MLPGradientFlow.trajectory_distance — Function

trajectory_distance(res1, res2)

source

trajectory_distance(trajectory, reference_trajectory)

Searches for the closest points of trajectory in reference_trajectory and returns the distances, time points of the reference_trajectory and the indices in reference_trajectory.

source

MLPGradientFlow.LinearSubspace — Type

LinearSubspace(ref, v1, v2)

Construct a 2D linear subspace from ref point in directions v1 and v2. See also subspace_minloss

source

MLPGradientFlow.to_local_coords — Function

to_local_coords(ls::LinearSubspace, p)

Project point p to the linear subspace ls.

source

MLPGradientFlow.subspace_minloss — Function

subspace_minloss(net, ref, v1, v2, a1, a2)

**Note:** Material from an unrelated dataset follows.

Relaxed surfaces of HfSn4Mg3I18 (P3)

Miller indices refer to the conventional cell with roughly a = 7.5 Å, c = 22.7 Å. A slab's termination, or an adsorbate's site, needn't be the most stable one. Unless it was free, the lattice is the bulk crystal's, which may come from another functional.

Minimize loss in the subspace orthogonal to v1 and v2 with the point in the 2D subspace fixed to ref + a1 * v1 + a2 * v2.

source

subspace_minloss(net, ls::LinearSubspace, a1, a2)

Minimize loss in the subspace orthogonal to ls with the point in ls fixed to ls.ref + a1 * ls.v1 + a2 * ls.v2.

source

MLPGradientFlow.grow_net — Function

grow_net(net)

Add one neuron to the hidden layer. Works only for networks with a single hidden layer.

source

MLPGradientFlow.shrink_net — Function

shrink_net(net)

Remove one neuron from the hidden layer. Works only with networks with a single hidden layer.

source

MLPGradientFlow.split_neuron — Function

split_neuron(p, i, γ, j = i+1)

Duplicate hidden neuron i with mixing ratio γ and insert the new neuron at position j. Works only for the parameters p of a network with a single hidden layer.

source

MLPGradientFlow.cosine_similarity — Function

cosine_similarity(x, y) = x'*y/(norm(x)*norm(y))

source

Saving

MLPGradientFlow.pickle — Function

pickle(filename, result; exclude = String[])

Save the result of training in filename in torch.pickle format. See also result2dict.

source

MLPGradientFlow.unpickle — Function

unpickle(filename)

Loads the results saved with the above function pickle(filename, result; exclude = String[]).

source